Source text
[m-users.] Problem with XML extra library

Volker Wysk post at volker-wysk.de
Thu Jun 23 22:37:36 AEST 2022


Hi!

Am Donnerstag, dem 23.06.2022 um 20:34 +1000 schrieb Zoltan Somogyi:
> 2022-06-23 17:11 GMT+10:00 "Volker Wysk" <post at volker-wysk.de>:
> > main([File|Files]) -->
> >     ...
> >     	    { TextResult = ok(Text) },
> > 	    pstate(mkEntity(Text), mkEncoding(utf8), init),
> >             ...
> > -----
> > 
> > The two "main" predicates are written in DCG syntax. The call to pstate/5 is
> > therefore (??) an abbreviation of
> > 
> >    pstate(mkEntity(Text), mkEncoding(utf8), init, !IO)
> > 
> > But the declaration of pstate/5 in parsing.m is:
> > 
> >    :- pred pstate(entity, encoding, globals, io, pstate(unit)).
> >    :- mode pstate(in, in, in, di, puo) is det.
> > 
> > So the type of the output state variable is "pstate(unit)". But it is "io",
> > when main/3 is called. The types don't match. 
> > ...
> > So why on earth does it work in tryit.m ?
> 
> That program was written very early in Mercury's history. As you see,
> it was written using DCGs, since state variable notation did not exist yet.
> Later, some of its aspects were updated to use more modern Mercury style,
> but it was not a complete update.
> 
> Many of the operations in xml.m have a pair of pstate() arguments as
> the last pair of arguments, which were intended to be used as the
> arguments threaded through their callers using DCG notation.

Task requirements
1 – List every file name ending in ".m" that is mentioned in the message about the XML extra library.
2 – According to the message about the XML extra library, in what syntax are the two "main" predicates written?

Data block
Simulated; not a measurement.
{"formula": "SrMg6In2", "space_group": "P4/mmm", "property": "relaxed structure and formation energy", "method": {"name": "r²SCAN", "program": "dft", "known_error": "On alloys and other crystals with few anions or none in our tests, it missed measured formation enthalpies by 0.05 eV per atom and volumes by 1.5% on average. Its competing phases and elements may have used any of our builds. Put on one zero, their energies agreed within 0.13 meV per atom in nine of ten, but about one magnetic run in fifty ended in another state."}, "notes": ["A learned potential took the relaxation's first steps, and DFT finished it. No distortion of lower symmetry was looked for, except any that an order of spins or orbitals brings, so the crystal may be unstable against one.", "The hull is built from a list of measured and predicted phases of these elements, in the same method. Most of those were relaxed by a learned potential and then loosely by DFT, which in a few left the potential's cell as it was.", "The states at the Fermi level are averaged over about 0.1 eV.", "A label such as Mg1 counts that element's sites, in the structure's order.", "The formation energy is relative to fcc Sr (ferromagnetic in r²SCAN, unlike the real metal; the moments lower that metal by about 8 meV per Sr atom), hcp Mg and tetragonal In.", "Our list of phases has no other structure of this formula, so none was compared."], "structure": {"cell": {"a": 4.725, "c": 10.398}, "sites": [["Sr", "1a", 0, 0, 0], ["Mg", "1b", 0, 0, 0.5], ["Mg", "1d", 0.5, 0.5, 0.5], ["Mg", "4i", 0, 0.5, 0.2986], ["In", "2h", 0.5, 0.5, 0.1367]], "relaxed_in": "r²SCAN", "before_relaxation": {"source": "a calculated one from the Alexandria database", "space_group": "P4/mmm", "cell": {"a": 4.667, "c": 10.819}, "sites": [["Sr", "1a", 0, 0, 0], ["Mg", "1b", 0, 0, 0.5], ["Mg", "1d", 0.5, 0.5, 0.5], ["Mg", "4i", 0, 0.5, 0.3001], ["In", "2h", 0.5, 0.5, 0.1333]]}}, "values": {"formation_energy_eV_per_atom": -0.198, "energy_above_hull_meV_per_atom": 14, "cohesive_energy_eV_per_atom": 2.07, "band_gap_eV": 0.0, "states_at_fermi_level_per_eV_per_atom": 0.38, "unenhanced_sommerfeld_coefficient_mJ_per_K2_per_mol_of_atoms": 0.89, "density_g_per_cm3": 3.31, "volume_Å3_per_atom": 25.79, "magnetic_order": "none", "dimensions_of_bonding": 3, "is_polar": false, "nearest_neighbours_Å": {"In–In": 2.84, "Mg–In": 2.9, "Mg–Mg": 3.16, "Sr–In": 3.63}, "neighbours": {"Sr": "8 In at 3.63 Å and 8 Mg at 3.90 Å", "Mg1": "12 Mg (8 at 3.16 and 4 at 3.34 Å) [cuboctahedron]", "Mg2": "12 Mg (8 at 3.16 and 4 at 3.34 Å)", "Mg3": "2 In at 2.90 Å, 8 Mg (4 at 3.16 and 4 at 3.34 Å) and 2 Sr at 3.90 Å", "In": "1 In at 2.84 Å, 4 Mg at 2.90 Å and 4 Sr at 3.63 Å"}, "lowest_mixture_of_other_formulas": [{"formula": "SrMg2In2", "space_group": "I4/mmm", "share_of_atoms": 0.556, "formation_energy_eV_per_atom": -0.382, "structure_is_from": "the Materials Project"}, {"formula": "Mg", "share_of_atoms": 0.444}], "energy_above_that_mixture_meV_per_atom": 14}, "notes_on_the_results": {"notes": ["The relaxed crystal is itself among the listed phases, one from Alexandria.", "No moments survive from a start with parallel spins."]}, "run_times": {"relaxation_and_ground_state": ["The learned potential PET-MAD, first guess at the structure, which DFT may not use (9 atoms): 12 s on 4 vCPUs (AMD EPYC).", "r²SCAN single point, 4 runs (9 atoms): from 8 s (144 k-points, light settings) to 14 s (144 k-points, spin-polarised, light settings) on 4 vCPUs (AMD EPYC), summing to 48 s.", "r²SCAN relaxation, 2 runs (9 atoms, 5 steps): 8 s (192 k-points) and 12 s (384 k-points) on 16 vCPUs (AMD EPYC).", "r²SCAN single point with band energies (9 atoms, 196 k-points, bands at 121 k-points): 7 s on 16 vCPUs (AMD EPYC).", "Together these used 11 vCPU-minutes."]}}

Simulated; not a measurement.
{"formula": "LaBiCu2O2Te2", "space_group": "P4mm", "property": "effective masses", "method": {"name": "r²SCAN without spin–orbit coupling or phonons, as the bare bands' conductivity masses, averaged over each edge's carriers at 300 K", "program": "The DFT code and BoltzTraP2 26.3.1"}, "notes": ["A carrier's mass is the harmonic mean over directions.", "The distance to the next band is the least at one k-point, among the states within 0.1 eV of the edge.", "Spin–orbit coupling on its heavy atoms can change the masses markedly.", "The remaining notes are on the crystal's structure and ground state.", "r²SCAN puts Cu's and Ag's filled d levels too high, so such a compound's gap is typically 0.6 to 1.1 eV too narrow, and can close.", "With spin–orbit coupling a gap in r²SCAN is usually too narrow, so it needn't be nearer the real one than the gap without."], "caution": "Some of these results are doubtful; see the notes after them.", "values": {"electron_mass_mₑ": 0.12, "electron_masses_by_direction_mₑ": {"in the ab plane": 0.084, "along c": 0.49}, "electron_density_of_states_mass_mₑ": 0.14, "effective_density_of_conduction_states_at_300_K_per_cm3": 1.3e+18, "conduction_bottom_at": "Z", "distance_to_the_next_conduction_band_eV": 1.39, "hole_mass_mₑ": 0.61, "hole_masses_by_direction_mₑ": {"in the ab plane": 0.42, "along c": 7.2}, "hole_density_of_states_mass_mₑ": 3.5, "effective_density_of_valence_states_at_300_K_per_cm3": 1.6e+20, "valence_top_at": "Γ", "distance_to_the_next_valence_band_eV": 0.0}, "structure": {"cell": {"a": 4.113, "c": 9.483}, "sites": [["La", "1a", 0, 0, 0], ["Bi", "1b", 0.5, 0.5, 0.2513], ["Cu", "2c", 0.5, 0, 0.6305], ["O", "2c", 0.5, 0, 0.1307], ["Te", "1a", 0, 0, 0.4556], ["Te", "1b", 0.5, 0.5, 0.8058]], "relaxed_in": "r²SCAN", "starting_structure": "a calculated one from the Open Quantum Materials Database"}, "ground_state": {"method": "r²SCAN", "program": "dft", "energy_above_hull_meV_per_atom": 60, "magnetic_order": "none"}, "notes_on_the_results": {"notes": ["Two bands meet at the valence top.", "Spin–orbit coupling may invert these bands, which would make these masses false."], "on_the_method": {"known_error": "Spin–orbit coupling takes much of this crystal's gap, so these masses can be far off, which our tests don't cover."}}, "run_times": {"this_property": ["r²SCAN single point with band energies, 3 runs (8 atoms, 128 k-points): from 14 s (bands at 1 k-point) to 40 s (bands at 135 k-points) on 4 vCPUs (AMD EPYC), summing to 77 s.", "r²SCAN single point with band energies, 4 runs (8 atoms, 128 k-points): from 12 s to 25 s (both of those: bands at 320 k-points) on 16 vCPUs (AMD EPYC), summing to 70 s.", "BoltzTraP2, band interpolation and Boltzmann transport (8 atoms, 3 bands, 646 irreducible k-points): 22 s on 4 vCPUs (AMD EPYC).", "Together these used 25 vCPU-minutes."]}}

Task-by-task results
1 – parsing.m, tryit.m, xml.m

2 – They are written in DCG syntax.